So back to the lesson, and that's why we didn't get much of Chapt. 4 read.
I started the older boy on learning to use Google Maps or MapQuest to find out how to get from here to there. I like MapQuest better these days, though I always used to like Google Maps. I told him this, and he tried both and agreed. I don't know why they "improved" Google Maps and now it can't do what it used to. There's no telling what's in people's minds sometimes.
So the boy was interested in the routes and times it'd take to get from his school to the restaurant, and he looked at "walking," "driving," and "biking." He asked if they had one for running, and I said they didn't, but if he could run the whole way, it might be something like the biking one. It's a mile, and I asked him if he could run a mile without stopping, and he thought he couldn't. Also, he has to get to his violin lesson in 20 minutes, and the biking option said 18 minutes. He said he'd need time to catch his breath after running a mile, so he doubted he could make his lesson on time. Maybe this isn't making deliveries for the restaurant, but calculating the time it takes to get from here to there is a start, and this was something he chose, so he was very interested in how it worked and finding the answers.
Next time, I looked up 5 Ithaca addresses in the phone book at random and he will have to find out how to get from the new restaurant location to them and write down the directions. With my help, of course.
Did I mention it? The restaurant is moving a few blocks away to a new location! It's been a big thing for the kids' parents. They are renting the place they have now, but bought property to open their restaurant, since the property they're renting may be torn down in a year or so for new buildings.

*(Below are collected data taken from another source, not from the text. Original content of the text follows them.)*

Calculations on the Se(Te) defect (site 1 of 2) in Te in P4/mmm (x_Se = 12.5%) with PBE+D3(BJ) yield a D(E) averaged from about 0.4 eV below to about 0.4 eV above E_F of 0.559 states/eV per atom.
With rVV10, we obtain for a sheet of In2SeS in P6_3mc (1 ML) a cleaving energy of 0.31 J/m².
When TiO2 (phase not stated) is measured, the formation enthalpy is -944.7 kJ/mol (298 K). With WC, we obtain for TiO2 in P6_222 a formation energy from the elements of -3.09 eV atom⁻¹.
Calculations on a (11-20) film of CdZnO2 (about 8 Å thick (on the ordered crystal's own axes), with Sn for the outermost Cd) with HSE06@PBE yield a VBM depth below vacuum of 6.16 eV.
Calculations on a (010)-oriented TaVO5 surface in P2_1/m (film thickness 3.7 Å) with DFT-HSE06 yield a calculated energy gap of 3.28 eV.
With DFT-r2SCAN, we obtain for a (010)-oriented VW3 surface in Cmmm (film thickness 6.7 Å) a D(E) averaged from about 0.2 eV below to about 0.2 eV above E_F of 0.932 states/eV per atom.
Calculations on a sheet of SnGeBi4Se8 in Cm (1 ML) with PBE+D3(BJ) yield an avg. NN distance r_NN of 2.825 Å, a thickness d from the bottommost to the topmost atom of 10.67 Å, a length of lattice vector a of 4.100 Å and a b lattice parameter of 7.089 Å.
Calculations on a (110)-oriented BeZnO2 surface in I-42d (film thickness 7.5 Å) with HSE06@PBE yield a calculated minimum vertical band gap of 4.712 eV.
With PET-OMat-S (machine-learned potential), we obtain for a sheet of Bi2SbGaTe6 in Cm (1 ML) (remark: doubtful: it includes the strain energy of another functional's geometry) a formation energy from the elements of -0.17 eV atom⁻¹.
With DFT-PBE, we obtain for a (100)-oriented anti-rutile Ti2N surface (film thickness 7.4 Å) an avg. NN distance r_NN of 2.044 Å, a z_max − z_min of the slab's atomic positions of 6.349 Å and a smallest interatomic separation of 1.975 Å.
With DFT-PBEsol, we obtain for Ba3N in P6_3/mcm a D(E) averaged from about 0.4 eV below to about 0.4 eV above E_F of 0.866 states/eV per atom.
Calculations on the neutral Vac(Si) defect (next to 1 C) in Si3C in R-3m (cell size N_atoms = 32) with GFN1-xTB (tight binding) yield a D(E) averaged from about 0.4 eV below to about 0.4 eV above E_F of 0.224 states/eV per atom.
Calculations on the neutral Vac(S) defect in Al3S4 in Fd-3m (56-atom supercell, Al-rich conditions) with PET-MAD-S 1.6 (machine-learned potential) yield an E_form of -0.93 eV.
With DFT-PBEsol, we obtain for a (100)-oriented Sr2HfRuO6 surface in I4/m (film thickness 5.6 Å) a maximum local spin moment of 0.858 μB.
Calculations on Hg2ZnTe3 in C2 with DFT-PBE yield a length of lattice vector a of 7.533 Å, a b lattice parameter of 4.873 Å and a c lattice constant of 10.33 Å.
With DFT-PBEsol, we obtain for a (110)-oriented LaAg2 surface in Imma (film thickness 4.0 Å) an avg. NN distance r_NN of 2.860 Å, a z_max − z_min of the slab's atomic positions of 3.035 Å and a smallest interatomic separation of 2.837 Å.
Calculations on a (100)-oriented α-PbO2-type GeO2 surface in Pbcn (film thickness 6.5 Å) with MACE-MPA-0 (machine-learned potential) yield a specific surface energy of 1.43 J/m².
With DFT-PBE, we obtain for the (110) surface of PtGa in P213 (10.4 Å film) a D(E) averaged from about 0.2 eV below to about 0.2 eV above E_F of 0.367 states/eV per atom.
Calculations on the (110) surface of SnSeS in Imma (5.3 Å film) with DFT (LDA) yield a VBM depth below vacuum of 5.74 eV.
With DFT-PBEsol, we obtain for the Cd(In) defect (site 3 of 3) in InAlN2 in P3m1 (x_Cd = 11.1%) (remark: doubtful) a M_tot per cell of 0.247 μB and a maximum local spin moment of 0.033 μB.
With DFT-r2SCAN, we obtain for a (110)-oriented YSc2N3 surface in I4/mmm (film thickness 6.9 Å) a VBM depth below vacuum of 3.27 eV.
With PET-OMAD-S (machine-learned potential), we obtain for a neutral Ru vacancy in TaRu3 in Pm-3m (32-atom cell, Ru-rich) an E_form of 2.37 eV.
Calculations on a (110)-oriented inverse Heusler Fe2NiSi surface (film thickness 5.9 Å) with DFT-PBEsol yield a calculated energy gap of 0.00 eV.
Calculations on the Ta(Hf) defect (3-fold site) in Hf8C5 in R-3m (x_Ta = 3.12%) with DFT-PBEsol yield a length of lattice vector a of 6.496 Å, a c lattice constant of 15.85 Å, a ⟨d⟩ from the doped site to its 3 NNs of 2.171 Å and a change in cell volume per atom of -0.441 %.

* low-density amorphous structure of InGaZnO4 at 5.24 grams per cubic centimetre, Ga atom (neighbours O at 1.81, 1.87 and 1.89 Å; nearest metal Zn at 3.01 Å; 1.7 Å from the defect) with the most spin in its sphere at an O vacancy (charge +1; the missing O was bonded to 2 Ga and 1 Zn; nearest metals Ga at 1.7 Å, Ga at 1.8 Å, Zn at 3.3 Å, Ga at 3.9 Å and In at 3.9 Å): HSE06 on r2SCAN geometries (remark: a learned potential made the glass; this form is never the stable one in HSE06) s-channel spin population in the atom's projector augmented-wave sphere 0.099 electrons, atomic p spin population (PAW sphere) 0.105 electrons, d-orbital spin population in the atom's PAW sphere 0.007 electrons
* amorphous In-Ga-Zn oxide (In:Ga:Zn = 1:4:1), Ga atom (neighbours O at 1.86, 1.87, 2.00 and 2.09 Å; nearest metal Ga at 3.01 Å; 1.81 Å from the defect) with the most spin in its sphere at an O vacancy (charge +1; the missing O was bonded to 3 Ga; nearest metals Ga at 1.8 Å, Ga at 2.0 Å, Ga at 2.2 Å, Ga at 3.1 Å and Zn at 3.1 Å): LAK on r2SCAN geometries (remark: a learned potential made the glass; it may ionize in a larger cell; this form is never the stable one in HSE06) s-channel spin population in the atom's projector augmented-wave sphere 0.123 electrons, atomic p spin population (PAW sphere) 0.080 electrons, d-orbital spin population in the atom's PAW sphere 0.002 electrons
* amorphous oxide with a metal composition of In:Ga:Zn = 1:3:6, Zn atom (neighbours O at 1.87, 1.88 and 1.94 Å; H at 1.66 Å; nearest metal Zn at 3.06 Å; 1.66 Å from the defect) at interstitial H (charge 0; as H on metal; nearest metals Zn at 1.7 Å, Zn at 1.7 Å, Zn at 2.8 Å, Zn at 3.0 Å and Zn at 3.1 Å): DFT (r2SCAN) (remark: a learned potential made the glass; the structure isn't a minimum in HSE06; this form is never the stable one in HSE06) s-channel spin population in the atom's projector augmented-wave sphere -0.008 electrons, atomic p spin population (PAW sphere) 0.016 electrons, d-orbital spin population in the atom's PAW sphere 0.056 electrons
* amorphous oxide with a metal composition of In:Ga:Zn = 2:1:3, O atom (neighbours Zn at 2.06 Å (which has 4 O), In at 2.20 Å (5 O), In at 2.24 Å (5 O), In at 2.53 Å (6 O), In at 2.54 Å (6 O); 2.89 Å from the defect) at an O vacancy holding one H (charge 0; as H on metal; the missing O was bonded to 2 In, 1 Ga and 1 Zn; nearest metals In at 1.7 Å, In at 1.8 Å, Ga at 2.5 Å, Zn at 2.6 Å and Zn at 3.2 Å): DFT (r2SCAN) (remark: a learned potential made the glass; this form is never the stable one in HSE06) s-channel spin population in the atom's projector augmented-wave sphere 0.003 electrons, atomic p spin population (PAW sphere) 0.053 electrons
* amorphous In-Ga-Zn oxide (In:Ga:Zn = 1:1:2), O atom (neighbours Zn at 1.90 Å (which has 4 O), Zn at 1.96 Å (4 O), In at 2.10 Å (5 O), Zn at 2.13 Å (4 O); 2.4 Å from the defect) at interstitial H (charge 0; as H on metal; nearest metals Zn at 1.7 Å, In at 2.2 Å, Zn at 2.4 Å, Zn at 2.6 Å and Zn at 3.2 Å): DFT (r2SCAN) (remark: a learned potential made the glass; the structure isn't a minimum in HSE06; this form is never the stable one in HSE06) s-channel spin population in the atom's projector augmented-wave sphere 0.006 electrons, atomic p spin population (PAW sphere) 0.104 electrons
* a-Ga-Zn-O (cation ratio Ga:Zn = 5:1), H atom (neighbours Ga at 1.68 Å (which has 4 O), Ga at 1.86 Å (3 O); nearest O at 2.48 and 2.60 Å) at an O vacancy holding one H (charge 0; as H on metal; the missing O was bonded to 3 Ga; nearest metals Ga at 1.5 Å, Ga at 1.8 Å, Ga at 2.1 Å, Ga at 3.2 Å and Ga at 3.7 Å): LAK on r2SCAN geometries (remark: a learned potential made the glass; this form is never the stable one in HSE06) s-channel spin population in the atom's projector augmented-wave sphere 0.049 electrons
* amorphous oxide with a metal composition of In:Ga:Zn = 1:2:1, In atom (neighbours O at 2.05, 2.15, 2.16, 2.17, 2.31 and 2.42 Å; nearest metal Zn at 3.13 Å; 4.06 Å from the defect) at an O vacancy (charge +1; the missing O was bonded to 3 Ga; nearest metals Ga at 1.8 Å, Ga at 1.8 Å, Ga at 2.4 Å, Ga at 3.3 Å and Zn at 3.4 Å): LAK on r2SCAN geometries (remark: a learned potential made the glass; this form is never the stable one in HSE06) s-channel spin population in the atom's projector augmented-wave sphere 0.000 electrons, atomic p spin population (PAW sphere) 0.000 electrons, d-orbital spin population in the atom's PAW sphere 0.000 electrons
* a-Ga-Zn-O (cation ratio Ga:Zn = 1:1), Zn atom (neighbours O at 1.94, 2.00, 2.02 and 2.03 Å; nearest metal Zn at 2.78 Å; 4.99 Å from the defect) at an O vacancy holding one H (charge 0; as H on metal; the missing O was bonded to 1 Ga and 3 Zn; nearest metals Ga at 1.9 Å, Zn at 2.4 Å, Zn at 2.6 Å, Ga at 2.8 Å and Zn at 2.9 Å): DFT (r2SCAN) (remark: a learned potential made the glass; this form is never the stable one in HSE06) s-channel spin population in the atom's projector augmented-wave sphere -0.002 electrons, atomic p spin population (PAW sphere) 0.003 electrons, d-orbital spin population in the atom's PAW sphere 0.011 electrons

And they have had complaints about the landlord not fixing things and the old restaurant equipment, so the kids' mom ordered all new stoves and such, and they are opening at their new location next week! It's been a long haul and an expense, but I think they will be happier having control over their own property. They have gone through so much getting the place ready. It's not just the fixing up of the building, but things like the EPA wanting soil analysis because it used to be a car dealership. (Thousands of dollars for that.) Then they had some professionals come paint parking lines in the parking areas outside, plus a handicapped spot with the proper symbol in blue. (Over a thousand for that.) And at the last moment, the building inspector said they couldn't open unless their handicapped spot also had a sign! So Thursday, instead of picking his son up from school as usual, the father was off, miles away, buying a sign, which he had to call around to even find out where he could buy one. I got there Thurs. and waited almost an hour for the father to get back with the keys to the house so we could all go there from the restaurant and I could tutor the kids. And the boy never was picked up after school. They had me headed out to get him a half hour late when he showed up because a teacher had driven him home. In the backseat of my car, his mother-in-law was yelling in her cell phone in Chinese at the kids' dad, probably for not getting his son from school. Or maybe for taking the keys with him. I don't know. So we waited in a loading zone with 15-minute parking and the dad finally arrived with the keys.
So you can see that getting the new place ready has been an adventure for the parents, and I just sampled a small part of the frenzy on Thurs. I think the parents have been coping like this for months.